= Exercise objective =
Below are some records; output exactly the lines from the line with "A neutral Zn" to the line with "A neutral Te vacancy", both ends kept, and nothing more.

= Exercise material =
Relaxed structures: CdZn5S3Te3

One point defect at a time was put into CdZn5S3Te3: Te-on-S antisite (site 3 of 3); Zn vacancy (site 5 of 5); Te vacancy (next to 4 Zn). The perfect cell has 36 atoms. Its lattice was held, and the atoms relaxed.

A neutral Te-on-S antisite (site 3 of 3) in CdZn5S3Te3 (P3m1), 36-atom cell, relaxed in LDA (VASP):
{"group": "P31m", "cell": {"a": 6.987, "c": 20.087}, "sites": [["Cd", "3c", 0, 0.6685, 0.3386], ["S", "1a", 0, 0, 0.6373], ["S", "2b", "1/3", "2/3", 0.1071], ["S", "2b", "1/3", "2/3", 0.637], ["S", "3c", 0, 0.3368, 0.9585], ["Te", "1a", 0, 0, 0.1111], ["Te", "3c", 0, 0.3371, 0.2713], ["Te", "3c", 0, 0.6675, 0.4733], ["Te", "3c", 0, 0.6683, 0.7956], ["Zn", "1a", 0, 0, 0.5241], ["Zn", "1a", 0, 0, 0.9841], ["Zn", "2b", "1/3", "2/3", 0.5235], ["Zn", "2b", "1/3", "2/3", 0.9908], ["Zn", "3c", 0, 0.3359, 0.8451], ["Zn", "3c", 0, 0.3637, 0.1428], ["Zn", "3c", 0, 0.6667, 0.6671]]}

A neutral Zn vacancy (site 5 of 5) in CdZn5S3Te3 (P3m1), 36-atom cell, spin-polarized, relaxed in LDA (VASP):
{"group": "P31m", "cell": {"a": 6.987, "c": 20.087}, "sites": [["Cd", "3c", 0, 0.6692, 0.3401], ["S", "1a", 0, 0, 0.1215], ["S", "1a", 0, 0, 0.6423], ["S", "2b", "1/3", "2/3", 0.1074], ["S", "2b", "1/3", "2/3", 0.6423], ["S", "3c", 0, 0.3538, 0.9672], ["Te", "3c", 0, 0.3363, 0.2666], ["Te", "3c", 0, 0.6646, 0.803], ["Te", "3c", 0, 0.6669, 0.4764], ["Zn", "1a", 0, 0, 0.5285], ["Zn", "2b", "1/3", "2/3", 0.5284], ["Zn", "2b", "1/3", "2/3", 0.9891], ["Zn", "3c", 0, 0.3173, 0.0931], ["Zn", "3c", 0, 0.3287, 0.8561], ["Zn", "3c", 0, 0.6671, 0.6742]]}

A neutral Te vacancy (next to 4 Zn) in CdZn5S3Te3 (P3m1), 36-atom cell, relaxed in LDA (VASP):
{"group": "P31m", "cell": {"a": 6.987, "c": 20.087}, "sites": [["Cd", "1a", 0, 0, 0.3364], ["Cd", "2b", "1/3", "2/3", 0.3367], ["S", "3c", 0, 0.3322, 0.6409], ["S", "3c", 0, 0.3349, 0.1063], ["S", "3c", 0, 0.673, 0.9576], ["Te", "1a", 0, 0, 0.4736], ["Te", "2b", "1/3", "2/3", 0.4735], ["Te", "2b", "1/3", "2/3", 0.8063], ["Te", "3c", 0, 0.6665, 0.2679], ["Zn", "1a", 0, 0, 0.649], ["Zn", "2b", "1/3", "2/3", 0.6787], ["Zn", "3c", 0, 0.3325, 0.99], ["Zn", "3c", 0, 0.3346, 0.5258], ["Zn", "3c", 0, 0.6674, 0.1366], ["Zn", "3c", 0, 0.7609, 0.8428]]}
...
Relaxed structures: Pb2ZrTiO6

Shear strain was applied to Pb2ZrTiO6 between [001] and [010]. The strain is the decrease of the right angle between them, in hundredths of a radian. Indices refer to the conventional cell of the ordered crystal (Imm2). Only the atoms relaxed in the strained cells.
---
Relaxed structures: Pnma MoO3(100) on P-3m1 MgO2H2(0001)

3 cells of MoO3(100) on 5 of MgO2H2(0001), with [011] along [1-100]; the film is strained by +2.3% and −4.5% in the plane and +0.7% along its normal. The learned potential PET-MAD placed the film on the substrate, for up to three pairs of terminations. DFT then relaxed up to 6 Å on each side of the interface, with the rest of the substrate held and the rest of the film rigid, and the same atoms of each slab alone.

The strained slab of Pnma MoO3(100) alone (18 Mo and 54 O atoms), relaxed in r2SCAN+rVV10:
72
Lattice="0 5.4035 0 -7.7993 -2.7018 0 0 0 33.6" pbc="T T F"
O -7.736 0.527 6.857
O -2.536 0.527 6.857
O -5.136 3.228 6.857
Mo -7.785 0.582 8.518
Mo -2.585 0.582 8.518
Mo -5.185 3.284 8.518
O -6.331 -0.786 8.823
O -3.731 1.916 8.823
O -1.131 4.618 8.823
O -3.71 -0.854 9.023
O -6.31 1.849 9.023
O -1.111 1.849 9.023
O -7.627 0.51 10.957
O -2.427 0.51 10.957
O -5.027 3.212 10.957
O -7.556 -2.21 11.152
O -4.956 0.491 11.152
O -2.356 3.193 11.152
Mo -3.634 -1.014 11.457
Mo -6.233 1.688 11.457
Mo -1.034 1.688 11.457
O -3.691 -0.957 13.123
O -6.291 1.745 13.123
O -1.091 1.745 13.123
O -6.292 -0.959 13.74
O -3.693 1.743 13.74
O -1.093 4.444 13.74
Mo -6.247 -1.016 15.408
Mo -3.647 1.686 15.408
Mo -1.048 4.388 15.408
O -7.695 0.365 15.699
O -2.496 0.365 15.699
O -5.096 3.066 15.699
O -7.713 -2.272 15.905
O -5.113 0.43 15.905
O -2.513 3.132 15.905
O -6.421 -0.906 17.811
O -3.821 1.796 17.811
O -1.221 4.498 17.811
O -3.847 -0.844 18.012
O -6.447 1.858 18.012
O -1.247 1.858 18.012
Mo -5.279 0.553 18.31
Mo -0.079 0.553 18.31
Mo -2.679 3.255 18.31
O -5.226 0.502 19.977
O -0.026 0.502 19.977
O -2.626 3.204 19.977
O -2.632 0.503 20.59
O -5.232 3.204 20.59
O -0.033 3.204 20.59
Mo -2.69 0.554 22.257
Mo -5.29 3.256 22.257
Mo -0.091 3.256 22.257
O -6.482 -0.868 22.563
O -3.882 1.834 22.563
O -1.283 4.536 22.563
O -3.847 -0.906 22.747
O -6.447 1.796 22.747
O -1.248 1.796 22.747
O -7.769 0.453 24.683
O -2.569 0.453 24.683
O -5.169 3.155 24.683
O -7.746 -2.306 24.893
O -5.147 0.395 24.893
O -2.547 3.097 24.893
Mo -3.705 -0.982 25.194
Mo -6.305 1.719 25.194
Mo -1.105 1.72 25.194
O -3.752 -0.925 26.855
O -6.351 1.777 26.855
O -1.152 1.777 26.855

= Task output =
A neutral Zn vacancy (site 5 of 5) in CdZn5S3Te3 (P3m1), 36-atom cell, spin-polarized, relaxed in LDA (VASP):
{"group": "P31m", "cell": {"a": 6.987, "c": 20.087}, "sites": [["Cd", "3c", 0, 0.6692, 0.3401], ["S", "1a", 0, 0, 0.1215], ["S", "1a", 0, 0, 0.6423], ["S", "2b", "1/3", "2/3", 0.1074], ["S", "2b", "1/3", "2/3", 0.6423], ["S", "3c", 0, 0.3538, 0.9672], ["Te", "3c", 0, 0.3363, 0.2666], ["Te", "3c", 0, 0.6646, 0.803], ["Te", "3c", 0, 0.6669, 0.4764], ["Zn", "1a", 0, 0, 0.5285], ["Zn", "2b", "1/3", "2/3", 0.5284], ["Zn", "2b", "1/3", "2/3", 0.9891], ["Zn", "3c", 0, 0.3173, 0.0931], ["Zn", "3c", 0, 0.3287, 0.8561], ["Zn", "3c", 0, 0.6671, 0.6742]]}

A neutral Te vacancy (next to 4 Zn) in CdZn5S3Te3 (P3m1), 36-atom cell, relaxed in LDA (VASP):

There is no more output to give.